Section 90 of the Community Charter provides that a city council can hold a meeting that’s closed to the public if it concerns “personal” information about an “identifiable” individual, concerns labour or other employee relations, or the “acquisition, disposition or expropriation” of land if council thinks such disclosure could harm the city’s interests.

The Charter also allows city councils to do business inside a closed meeting if the information they are considering is prohibited from disclosure under the Freedom of Information and Protection of Privacy Act, or the matter involves “the consideration of information received and held in confidence” concerning negotiations between the city and higher levels of government.

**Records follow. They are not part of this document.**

First-principles data

## CoSrGe<sub>2</sub> (Cmcm, #63)
r2SCAN meta-GGA results
first-neighbor distance r(Co–Ge): 2.33 Å
first-neighbor distance r(Sr–Ge): 3.21 Å

## InCuLa<sub>2</sub>Se<sub>4</sub> (Cmcm, #63)
r2SCAN+rVV10 results
first-neighbor distance r(Cu–Se): 2.46 Å
first-neighbor distance r(La–Se): 2.92 Å
first-neighbor distance r(In–Se): 3.27 Å

## TiLi<sub>2</sub>Rb<sub>2</sub>S<sub>4</sub> (P4<sub>2</sub>/mcm, #132)
r2SCAN+rVV10 results
first-neighbor distance r(Ti–S): 2.26 Å
first-neighbor distance r(Li–S): 2.44 Å
first-neighbor distance r(Rb–S): 3.50 Å

## Cu<sub>9</sub>Ni<sub>4</sub>Sc<sub>11</sub> (Cmmm, #65)
r2SCAN meta-GGA results
first-neighbor distance r(Sc–Ni): 2.57 Å
first-neighbor distance r(Ni–Cu): 2.59 Å
Cu–Cu nearest-neighbor distance: 2.72 Å
first-neighbor distance r(Sc–Cu): 2.76 Å

## Zn<sub>2</sub>Rh<sub>2</sub>Mg (C2/m, #12)
r2SCAN meta-GGA results
Zn–Zn nearest-neighbor distance: 2.46 Å
first-neighbor distance r(Rh–Zn): 2.55 Å
first-neighbor distance r(Mg–Rh): 2.67 Å

## Sn<sub>4</sub>Ni (P4/mmm, #123)
r2SCAN meta-GGA results
first-neighbor distance r(Ni–Sn): 2.70 Å

## Cr<sub>2</sub>ScMnSe<sub>6</sub> (R3, #146)
r2SCAN meta-GGA results
first-neighbor distance r(Cr–Se): 2.53 Å
first-neighbor distance r(Mn–Se): 2.56 Å
first-neighbor distance r(Sc–Se): 2.66 Å

## KC<sub>4</sub>O<sub>2</sub>F<sub>2</sub> (P2/c, #13)
r2SCAN meta-GGA results
first-neighbor distance r(C–O): 1.25 Å
first-neighbor distance r(C–F): 1.34 Å
C–C nearest-neighbor distance: 1.38 Å
first-neighbor distance r(K–O): 2.70 Å

## FeScGe (I4/mmm, #139)
r2SCAN meta-GGA results
first-neighbor distance r(Fe–Ge): 2.56 Å
first-neighbor distance r(Sc–Ge): 2.74 Å

## MoTiBa<sub>2</sub>O<sub>6</sub> (I4/mmm, #139)
r2SCAN+U results
first-neighbor distance r(Ti–O): 1.97 Å
first-neighbor distance r(Mo–O): 2.02 Å
first-neighbor distance r(Ba–O): 2.84 Å

## AgHg2AlS4 (I-42m)
r2SCAN meta-GGA results
first-neighbor distance r(Al–S): 2.26 Å
first-neighbor distance r(Hg–S): 2.56 Å
first-neighbor distance r(Ag–S): 2.57 Å

## Zn<sub>3</sub>Au<sub>4</sub>Mn (P4/mmm, #123)
r2SCAN meta-GGA results
first-neighbor distance r(Au–Zn): 2.72 Å
first-neighbor distance r(Mn–Au): 2.78 Å

## Ba2CdBiAs (Cmc21)
r2SCAN+rVV10 results
first-neighbor distance r(Cd–As): 2.79 Å
first-neighbor distance r(Cd–Bi): 3.10 Å
first-neighbor distance r(Ba–As): 3.19 Å

## InNbOCl4 (C2)
r2SCAN+rVV10 results
first-neighbor distance r(Nb–O): 1.76 Å
first-neighbor distance r(Nb–Cl): 2.39 Å
first-neighbor distance r(In–Cl): 3.06 Å

## Rh<sub>5</sub>Ni<sub>4</sub> (I4/mmm, #139)
r2SCAN meta-GGA results
Ni–Ni nearest-neighbor distance: 2.53 Å
Rh–Rh nearest-neighbor distance: 2.57 Å

## V<sub>6</sub>O<sub>7</sub>F<sub>5</sub> (P1, #1)
r2SCAN+U results
first-neighbor distance r(V–O): 1.77 Å
first-neighbor distance r(V–F): 2.01 Å

## ZnRhNiFe (F-43m, #216)
r2SCAN meta-GGA results
first-neighbor distance r(Fe–Ni): 2.53 Å
first-neighbor distance r(Fe–Rh): 2.53 Å
first-neighbor distance r(Ni–Zn): 2.53 Å

## C26H28CoN6O8 (P-1)
r2SCAN+rVV10 results
first-neighbor distance r(Co–O): 2.07 Å

## Pa<sub>3</sub>CeO<sub>8</sub> (R-3m, #166)
r2SCAN meta-GGA results
first-neighbor distance r(Pa–O): 2.20 Å
first-neighbor distance r(Ce–O): 2.44 Å

## Pd<sub>4</sub>SrSb<sub>2</sub> (P4<sub>2</sub>/mnm, #136)
r2SCAN meta-GGA results
first-neighbor distance r(Pd–Sb): 2.68 Å
first-neighbor distance r(Sr–Sb): 3.25 Å

## AuK<sub>5</sub>O<sub>2</sub>Br<sub>2</sub> (Pbam, #55)
r2SCAN+rVV10 results
first-neighbor distance r(Au–O): 2.01 Å
first-neighbor distance r(K–O): 2.54 Å
first-neighbor distance r(K–Br): 3.33 Å

## Mo<sub>2</sub>Cs<sub>3</sub>O<sub>8</sub>H (C2/m, #12)
r2SCAN meta-GGA results
first-neighbor distance r(O–H): 1.21 Å
first-neighbor distance r(Mo–O): 1.75 Å
first-neighbor distance r(Cs–O): 3.06 Å

## Ag2Au9Zn4 (P-3m1)
r2SCAN meta-GGA results
first-neighbor distance r(Au–Zn): 2.57 Å
Au–Au nearest-neighbor distance: 2.80 Å
first-neighbor distance r(Ag–Au): 2.88 Å

## LaYGeSe (R3m)
r2SCAN+rVV10 results
first-neighbor distance r(Y–Ge): 2.92 Å
first-neighbor distance r(Y–Se): 2.99 Å
first-neighbor distance r(La–Ge): 3.00 Å

## Pd<sub>2</sub>Te<sub>3</sub> (R-3c, #167)
r2SCAN+rVV10 results
first-neighbor distance r(Pd–Te): 2.70 Å

## AgPdIrF6 (P42nm)
r2SCAN meta-GGA results
first-neighbor distance r(Ir–F): 2.00 Å
first-neighbor distance r(Pd–F): 2.22 Å
first-neighbor distance r(Ag–F): 2.31 Å

## La2MgZn (P4/mmm)
r2SCAN meta-GGA results
first-neighbor distance r(La–Zn): 3.23 Å
first-neighbor distance r(La–Mg): 3.48 Å

## SnK<sub>2</sub>Cl<sub>4</sub>F<sub>2</sub> (C2/m, #12)
r2SCAN+rVV10 results
first-neighbor distance r(Sn–F): 1.99 Å
first-neighbor distance r(Sn–Cl): 2.42 Å
first-neighbor distance r(K–F): 2.75 Å

## weberite Ca<sub>2</sub>Sb<sub>2</sub>O<sub>7</sub>
r2SCAN meta-GGA results
first-neighbor distance r(Sb–O): 1.96 Å
first-neighbor distance r(Ca–O): 2.24 Å

## AlPtFe (Cmcm, #63)
r2SCAN meta-GGA results
Fe–Fe nearest-neighbor distance: 2.57 Å
first-neighbor distance r(Pt–Al): 2.57 Å

## SrCu2Zn4 (I4/mmm)
r2SCAN meta-GGA results
Zn–Zn nearest-neighbor distance: 2.54 Å
Cu–Cu nearest-neighbor distance: 2.56 Å
first-neighbor distance r(Sr–Zn): 2.91 Å

## NbVB4 (P6/mmm)
r2SCAN meta-GGA results
B–B nearest-neighbor distance: 1.76 Å
first-neighbor distance r(V–B): 2.31 Å
first-neighbor distance r(Nb–B): 2.43 Å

READ ALSO: Surrey disbands homelessness society during closed meeting

This is quite cut-and-dried. It is therefore not to be used as a vehicle by council majorities, on matters not captured by the aforementioned provisions set out in the Community Charter, to sneak one by the electorate they purport to serve.

Moreover, it is certainly not to be used as an excuse for politicians to duck accountability, when asked why an item was dealt with in a closed meeting when the matter did not fall under any of these provisions.

City councillors revealed this week that council decided to disband the Surrey Housing and Homelessness Society’s board during a closed meeting last Thursday apparently because the mayor wanted to bring its governance “in-house.”

Mayor Doug McCallum would then not comment on the matter as it had been dealt with in a closed meeting.

Expedient for politicians, unfair for the public they were elected to serve.

This is not the stuff of transparency. Rather, it is opaque and anti-democratic.